Kennedy cautioned that the University of Texas must continue to scrutinize its admissions policy, "to assess whether changing demographics have undermined the need for a race-conscious policy; and to identify the effects, both positive and negative, of the affirmative-action measures it deems necessary."

Kennedy was joined by Justices Ruth Bader Ginsburg, Stephen Breyer and Sonia Sotomayor. It was the second time the program had gone before court.

Dissenting were Chief Justice John Roberts Jr. and Justices Clarence Thomas and Samuel Alito Jr.  Alito called the majority decision remarkably wrong.

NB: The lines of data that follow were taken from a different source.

Simulation summary

We ran HSE06 on the (10-10) surface plane of hexagonal Hg2U (No. 191) (thickness t = 4.4 Å) and found that its calculated energy gap is 0.0 eV. When hexagonal CdO (No. 194) is calculated with r2SCAN, the calculated energy gap is 0.2 eV. In the lab, CdO (phase not stated) shows a band gap of 0.84 eV (indirect). When the (010) surface plane of monoclinic GeInTe3 (No. 11) (thickness t = 10.6 Å) is calculated with LDA, the calculated energy gap is 0.0 eV. We ran HSE06 on rhombohedral Ag7In6 (No. 166) and found that its calculated energy gap is 0.0 eV. When the (11-20) surface of CsLaTe2 (R3m) (11.7 Å film) is calculated with HISS, the calculated energy gap is 2.4 eV. When the (100) surface of SrAgAl2Si (Imm2) (6.3 Å film) is calculated with r2SCAN, the calculated energy gap is 0.0 eV. We ran PBEsol on the (110) surface plane of tetragonal Cu4Rh3 (No. 139) (thickness t = 9.4 Å) and found that its calculated energy gap is 0.0 eV. When tetragonal CsKSe4Tl2 (No. 97) is calculated with mBJ+SOC, the calculated energy gap is 1.7 eV. When the (100) surface plane of orthorhombic InN4ScY2 (No. 25) (thickness t = 11.9 Å) is calculated with HSE06, the calculated energy gap is 2.1 eV. We ran HSE06 on a (001) film of In2PdZr (thickness: approx. 10 Å, indexing: ordered cell) and found that its calculated energy gap is 0.0 eV. We ran r2SCAN+SOC on orthorhombic Bi2ClISe2 (No. 31) and found that its calculated energy gap is 1.0 eV. When HfCrP (P-62m) is calculated with r2SCAN+rVV10, the calculated energy gap is 0.0 eV. When orthorhombic Au8In2PbSb4Sn (No. 65) is calculated with r2SCAN, the calculated energy gap is 0.0 eV. When tetragonal F4KMoNaO2 (No. 129) is calculated with HISS, the calculated energy gap is 4.3 eV. We ran PBEsol on the (010) surface plane of orthorhombic Sn2SrTe3 (No. 71) (thickness t = 9.6 Å) and found that its calculated energy gap is 0.7 eV. When the (010) surface of PdIn2 (Fddd) (4.9 Å film) is calculated with HSE06, the calculated energy gap is 0.0 eV.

Computed values

Task: estimate the DFT-PBEsol result for orthorhombic OsB2 (+1.2% biaxial strain parallel to (010)).
Answer: maximum first-shell Os–neighbour separation r_max 2.310 Å and perpendicular strain ε_⊥ along the (010) normal -0.790 %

Mg4BiSbAs2O12 (Amm2) by mBEEF (remark: doubtful: the cell and its end members may not have kept one structure) -> enthalpy of mixing ΔH_mix from the Cmcm end members Mg2BiAsO6 and Mg2SbAsO6 -2.080 meV atom⁻¹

First-principles data

Ti4PdPt3Si4 (space group No. 215); PBE0; computed smallest valence-to-conduction band gap at the same k-point: 2.288 eV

"What is at stake is whether university administrators may justify systematic racial discrimination simply by asserting that such discrimination is necessary to achieve 'the educational benefits of diversity,' without explain­ing — much less proving — why the discrimination is needed or how the discriminatory plan is well crafted to serve its objectives," he wrote.

The attorney general of Texas, Ken Paxton, who did not represent the University of Texas before the Supreme Court, criticized the decision. The university should be open to all students based on merit not race, Paxton said. 

"Less than 10 years ago, the Supreme Court said that '[t]he way to stop discrimination on the basis of race is to stop discriminating on the basis of race,'" he said. "Sadly, the court today has departed from that guiding principle."

The American Civil Liberties Union of Texas had filed a friend of the court brief on behalf of the program. Its legal and policy director, Rebecca L. Robertson, said in a statement, "After nearly a decade of litigation, including two separate arguments before the Supreme Court itself, the justices finally affirmed what teachers, parents and school administrators have known for years: that diversity in education is essential for student success."

The Democratic leader, Rep. Nancy Pelosi, praised the ruling, saying the strength of the country depended on Americans of all backgrounds having the education to thrive. 

"America's institutions should reflect the beautiful diversity of America's people," she said. "The beauty is in the mix."

And President Barack Obama said: "We are not a country that guarantees equal outcomes but we do strive to present an equal shot to everybody and that's what was upheld today."

The case was argued in December, and at the time Scalia drew quick criticism when he said that minority students with inferior academic records may fare better at less academically rigorous schools. 

"There are those who contend that it does not benefit African-Americans to get into the University of Texas where they do not do well, as opposed to having them go to a less-advanced school, a slower-track school, where they do well," he said.

Scalia also said most black scientists do not graduate from schools such as the University of Texas but from lesser schools where they do not feel they are pushed in classes too fast for them. 

The court first heard the case, Fisher v. University of Texas, in 2013. It was brought by Abigail Fisher, a white student who has since graduated from Louisiana State University and who argued that she was denied admission to the University of Texas based on her race. 

The University of Texas automatically admits three quarters of its students from the top 10 percent of state high schools. The remaining students are chosen based on a number of factors, race being one of them. 

The Supreme Court’s original decision avoided ruling directly on the program, instead asking a lower court to decide whether the school had adequately justified including race among criteria for admission. 

A federal appeals court in New Orleans twice upheld the university’s admission requirements.